The Spanish didn’t know what to think about Wayne because he didn’t do things like previous generals had. They were also wary of Clark. They said he was “an enterprising youth of extraordinary activity.”
From his staff level position Clark saw what Wayne was doing and why; he learned valuable lessons that served him well later during the Expedition to the Pacific; lessons of training, discipline, caring for the health of the men, establishing field camps and fortifications, etc., etc.
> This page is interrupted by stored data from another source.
| Compound | Method | Remark | Electron barrier from the first layer into the second [eV] |
|---|---|---|---|
| SrGeO3/K0.5Ag0.5Ta0.25Nb0.75O3 heterojunction, coherently strained to (001)-oriented BaTiO3 | an ML model of a dielectric-dependent hybrid + spin-orbit coupling | this method failed a lab check | 0.79 |
| β-(InxGa1−x)2O3 (x = 0.125)/β-Al1.25In0.5Ga0.25O3 heterojunction, coherently strained to (010)-oriented β-Al0.75Ga1.25O3 | an ML model of a dielectric-dependent hybrid + spin-orbit coupling | this method failed a lab check | 0.63 |
| β-Ga2O3/β-AlInxGa1−xO3 (x = 0.25) heterojunction, coherently strained to (001)-oriented β-Al1.25Ga0.75O3 | an ML model of a dielectric-dependent hybrid + spin-orbit coupling | this method failed a lab check | 0.53 |
| Ba0.5Pb0.5Hf0.25Sn0.75O3/BaTiO3 heterojunction, coherently strained to (001)-oriented KTaO3 | an ML model of a dielectric-dependent hybrid + spin-orbit coupling | this method failed a lab check | -0.91 |
| SrTiO3/YAlO3 heterojunction, coherently strained to (001)-oriented LaYO3 | an ML model of a dielectric-dependent hybrid + spin-orbit coupling | this method failed a lab check | 2.56 |
| PbZrO3/PbSnO3 heterojunction, coherently strained to (001)-oriented KNbO3 | an ML model of a dielectric-dependent hybrid + spin-orbit coupling | this method failed a lab check | -0.34 |
| Ba0.5Pb0.5Hf0.75Ti0.25O3/CaZrxTi1−xO3 (x = 0.75) heterojunction, coherently strained to (001)-oriented KTaO3 | an ML model of a dielectric-dependent hybrid + spin-orbit coupling | this method failed a lab check | 0.37 |
| Ba0.5Pb0.5Hf0.5Ti0.5O3/BaxSr1−xZrO3 (x = 0.5) heterojunction, coherently strained to (001)-oriented Ba0.5Sr0.5Zr0.75Sn0.25O3 | an ML model of a dielectric-dependent hybrid + spin-orbit coupling | this method failed a lab check | 1.07 |
| β-Al1.25In0.25Ga0.5O3/β-(InxGa1−x)2O3 (x = 0.25) heterojunction, coherently strained to (010)-oriented β-Al1.25In0.25Ga0.5O3 | an ML model of a dielectric-dependent hybrid + spin-orbit coupling | this method failed a lab check | -1.28 |
| SrSnxTi1−xO3 (x = 0.75)/PbTiO3 heterojunction, coherently strained to (001)-oriented BaTiO3 | an ML model of a dielectric-dependent hybrid + spin-orbit coupling | this method failed a lab check | -1.30 |
| NaNbO3/PbTiO3 heterojunction, coherently strained to (001)-oriented SrTiO3 | an ML model of a dielectric-dependent hybrid + spin-orbit coupling | this method failed a lab check | 0.19 |
| SrxPb1−xTiO3 (x = 0.5)/Ba0.5Sr0.5Sn0.75Ge0.25O3 heterojunction, coherently strained to (001)-oriented La0.5Y0.5Al0.5Lu0.5O3 | an ML model of a dielectric-dependent hybrid + spin-orbit coupling | this method failed a lab check | -0.63 |
| Ba0.5Pb0.5Hf0.25Sn0.75O3/LaScxIn1−xO3 (x = 0.25) heterojunction, coherently strained to (001)-oriented Ba0.5Pb0.5TiO3 | an ML model of a dielectric-dependent hybrid + spin-orbit coupling | this method failed a lab check | 1.44 |
| BiScO3/Sr0.5Pb0.5TiO3 on K0.5Na0.5TaO3(001) | an ML model of a dielectric-dependent hybrid + spin-orbit coupling | this method failed a lab check | -0.85 |
| β-(InxBi1−x)2O3 (x = 0.25)/β-(AlxGa1−x)2O3 (x = 0.125) heterojunction, coherently strained to (001)-oriented β-Ga2O3 | an ML model of a dielectric-dependent hybrid + spin-orbit coupling | this method failed a lab check | 0.77 |
| β-Al0.5In0.25Ga1.25O3/β-AlxIn1−xGaO3 (x = 0.5) heterojunction, coherently strained to (001)-oriented β-AlIn0.25Ga0.75O3 | an ML model of a dielectric-dependent hybrid + spin-orbit coupling | this method failed a lab check | -0.24 |
| BaxCa1−xSnO3 (x = 0.5)/SrHfO3 heterojunction, coherently strained to (001)-oriented SmScO3 | an ML model of a dielectric-dependent hybrid + spin-orbit coupling | this method failed a lab check | 2.48 |
| β-Al0.75In0.5Ga0.75O3/β-(AlxGa1−x)2O3 (x = 0.125) heterojunction, coherently strained to (010)-oriented β-AlGaO3 | an ML model of a dielectric-dependent hybrid + spin-orbit coupling | this method failed a lab check | 0.41 |
| KTaxSb1−xO3 (x = 0.75)/NaNbO3 heterojunction, coherently strained to (001)-oriented KTaO3 | an ML model of a dielectric-dependent hybrid + spin-orbit coupling | this method failed a lab check | -0.53 |
| KTaO3/Ba0.5Pb0.5Sn0.25Ti0.75O3 heterojunction, coherently strained to (001)-oriented Ca0.5Pb0.5HfO3 | an ML model of a dielectric-dependent hybrid + spin-orbit coupling | this method failed a lab check | -0.27 |
| Na0.5Ag0.5NbO3/La0.5Y0.5ScO3 on PrLuO3(001) | an ML model of a dielectric-dependent hybrid + spin-orbit coupling | this method failed a lab check | 3.00 |
| β-(AlxIn1−x)2O3 (x = 0.75)/β-(AlxGa1−x)2O3 (x = 0.375) heterojunction, coherently strained to (010)-oriented β-Al0.25In0.25Ga1.5O3 | an ML model of a dielectric-dependent hybrid + spin-orbit coupling | this method failed a lab check | -0.08 |
| β-(AlxGa1−x)2O3 (x = 0.375)/β-(AlxGa1−x)2O3 (x = 0.75) heterojunction, coherently strained to (010)-oriented β-Al0.5Ga1.5O3 | an ML model of a dielectric-dependent hybrid + spin-orbit coupling | this method failed a lab check | 0.72 |
| SrxCa1−xTiO3 (x = 0.5)/CaTiO3 heterojunction, coherently strained to (001)-oriented BaTiO3 | an ML model of a dielectric-dependent hybrid + spin-orbit coupling | this method failed a lab check | 0.03 |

The last special mission Clark embarked upon for General Wayne was in 1795. Clark was a messenger from General Wayne to the Spanish fortifications near Memphis, Tennessee. His daily journal entries were considered “a masterpiece of deception by omission” as they gave every appearance of innocently recording miles traveled, river currents, islands, success of hunters, etc. (much like the material in his journal entries during the Expedition), but after his return to Wayne his final report was a detailed piece of spy work that included gun placements, ship numbers and types, exactly what the fort looked like on the inside and just about anything else a military commander would want to know about an enemy’s position. The report was accompanied by drawings and maps. This was all done from memory of what he saw as the Spanish commander gave Clark a tour of the fort.
Clark returned from this mission in November of 1795 and took up the routine garrison life. He met his newly assigned junior officer Meriwether Lewis. William Clark resigned his army commission in July of 1796 and returned to life with his family.